According to the October 17, 1834 issue of the Times of London:
“Shortly before 7 o’clock last night the inhabitants of Westminster…were thrown into the utmost confusion and alarm by the sudden breaking out of one of the most terrific conflaglarations that has been witnessed for many years past…The Houses of the Lords and Commons and the adjacent buildings were on fire.”
The inferno was not an act of terrorism, but a result of human error – overloading a furnace with too much wood. The wood was not ordinary fire wood, however. Two cartloads of tally sticks have been jammed in the furnaces of the House of Lords by an impatient workman.

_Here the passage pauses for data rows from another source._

First-principles data

formula & symmetry & system & theory & remark & result \\
\hline
monoclinic ZrLi2KCsS4 & #3 & - & r2SCAN & doubtful & me* 1.45 m_e \\
rhombohedral ZnGaInO4 & #160 & (0001) biaxial strain, ε = -1% & r2SCAN & - & elastic strain energy 2.304 meV/atom; mean biaxial stress (tension positive) -3.038 GPa \\
tetragonal TaF4 & #139 & (001) biaxial strain, ε = -3% & vdW-DF3-opt1 & - & volume 12.0 Å^3/atom \\
rhombohedral ordered Mg0.5Hg0.5O & #166 & - & HSE06 & - & unit-cell edge length a 3.217 Å; lattice constant c 18.07 Å; density 7.904 g/cm³; min. Mg–1NN distance 2.124 Å; distance from magnesium to the furthest atom in its first coordination sphere 2.124 Å \\
InGeSb & R-3m & - & r2SCAN & metallic, and in good metals electrons carry most of the heat; the lattice part leaves out scattering by electrons, so may be too high & lowest zone-center optical phonon frequency (negative if imaginary) 32.60 cm^-1; phonon thermal conductivity perpendicular to the c-axis at 300 K 8.622 W/(m·K); directionally averaged lattice thermal conductivity at 300 K without isotope scattering 8.502 W/(m·K) \\
rhombohedral Sn3Mg5Se8 & #166 & - & HSE06 & - & E_f -0.96 eV atom⁻¹ \\
rhombohedral ordered Ti0.2Hf0.8 & #166 & - & r2SCAN & - & calculated band gap 0.00 eV \\
tetragonal VNbF6 & #139 & (001) biaxial strain, ε = +1.5% & v2-sregTM & - & maximum atom-resolved spin moment 2.384 μB \\
rhombohedral Mn3CrTa2 & #166 & - & vdW-DF-cx & - & volume 13.0 Å^3/atom \\
monoclinic Bi6ZrHf2Ca3 & #12 & - & r2SCAN & - & density of states within about 0.4 eV of the Fermi energy 0.242 states/eV per atom; maximum zone-centre vibrational frequency of the computational cell 178.8 cm^-1; energy of mixing ΔE_mix (reference states: CaZrBi2 and CaHfBi2, both in space group R-3m) -0.005 meV/atom \\
hexagonal ordered W0.25Mo0.75Se2 & #187 & +1.5% uniaxial deformation along [11-20] & r2SCAN+D3(BJ) & - & elastic strain energy 2.456 meV/atom; σ_uniaxial (tensile > 0) 2.519 GPa \\
TeSe2 & P41212 & - & SCAN & doubtful: it includes the strain energy of another functional's geometry & E_f 0.09 eV atom⁻¹ \\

Tally sticks were one of the earliest accounting methods, perhaps going as far back as the Stone Age. Debts were marked with cuts on a thin piece of wood, the depth of a cut corresponding to the seriousness of the debt. After the cutting was complete, the stick was split lengthwise. The loaner was given the longest part (or ‘stock‘ — the source of the word, “stockholder”), the debtor getting the smaller half or, in essence, “the short end of the stick.”
Tallying didn’t require literacy and was tamper-proof. No notches could be added later by an unscrupulous money-lender because the halves wouldn’t match. As an extra safety measure, one could check that the grain of the wood across the parts tallied.
In England, the official use of tally sticks went back nearly to William the Conqueror. His son, King Henry I, established the system when he took the throne in 1100 AD and expanded its use to the collection of taxes (by sheriffs, like the villainous Sheriff of Nottingham). For more than 700 years, the British Empire’s financial backbone depended on these thin slices of wood, so accuracy was critical. The Chancellor of the Exchequer prescribed the following system of cuts:
“The manner of cutting is as follows. At the top of the tally a cut is made, the thickness of the palm of the hand, to represent a thousand pounds; then a hundred pounds by a cut the breadth of a thumb; twenty pounds, the breadth of the little finger; a single pound, the width of a swollen barleycorn; a shilling rather narrower than a penny is marked by a single cut without removing any wood”.
The tally stick system was abolished in 1826 and replaced by paper notes backed with gold controlled by the new Bank of England (though in some small European towns, tally sticks continued to be used into the twentieth century).
But how did they cause such a terrible fire eight years later? We’ll let Charles Dickens explain:
…In 1834 it was found that there was a considerable accumulation of them; and the question then arose, what was to be done with such worn-out, worm-eaten, rotten old bits of wood? ….The sticks were housed in Westminster [Parliament], and it would naturally occur to any intelligent person that nothing could be easier than to allow them to be carried away for fire-wood by the miserable people who lived in that neighbourhood. However, they never had been useful, and official routine required that they should never be, and so the order went out that they were to be privately and confidentially burnt. It came to pass that they were burnt in a stove in the House of Lords. The stove, overgorged with these preposterous sticks, set fire to the panelling; the panelling set fire to the House of Lords; the House of Lords set fire to the House of Commons; the two houses were reduced to ashes…
J.M.W. Turner was one of the tens of thousands of Londoners who lined the south bank or crowded onto bridges across the Thames River to witness the burning of the Houses of Parliament. He filled two sketchbooks. He made drawings and watercolors from several positions, even hiring a boat to take him down the river. He would complete two oil paintings in his studio based on the national tragedy,earning him the nickname ‘the fire King.’
Once can easily see why the scene so captivated Turner, a man who believed in nature’s sublime and terrible magnificence. What a subject for a Romantic artist! The brilliant fire’s golden light illuminates the night, sending sparks across the canvas, reflecting in the water below, framed by a vortex of billowing clouds of smoke. What better symbol of the awesome power of nature, one that makes the hordes of people who line the edges look quite small and insignificant? The sturdy and impressive Westminster Bridge on the right appears to disappear near the hellish blaze. The Houses of Parliament, a symbol of Western civilization and government, are no match for nature’s fury and seems puny in contrast to the flames. These grand Gothic buildings that had housed the British governing body for centuries (and English kings before them), the center of the great British Empire, are quickly swept away.
Rebuilding took thirty years and millions of pounds. Turner, as well as the architects, would not live to see construction completed. In a strange irony, the terrible fire resulted, not just in a masterpiece of Romantic painting, but in the creation of London’s most famous symbol, the new Parliament’s clock tower by Augustus Pugin, known today around the world as ‘Big Ben.’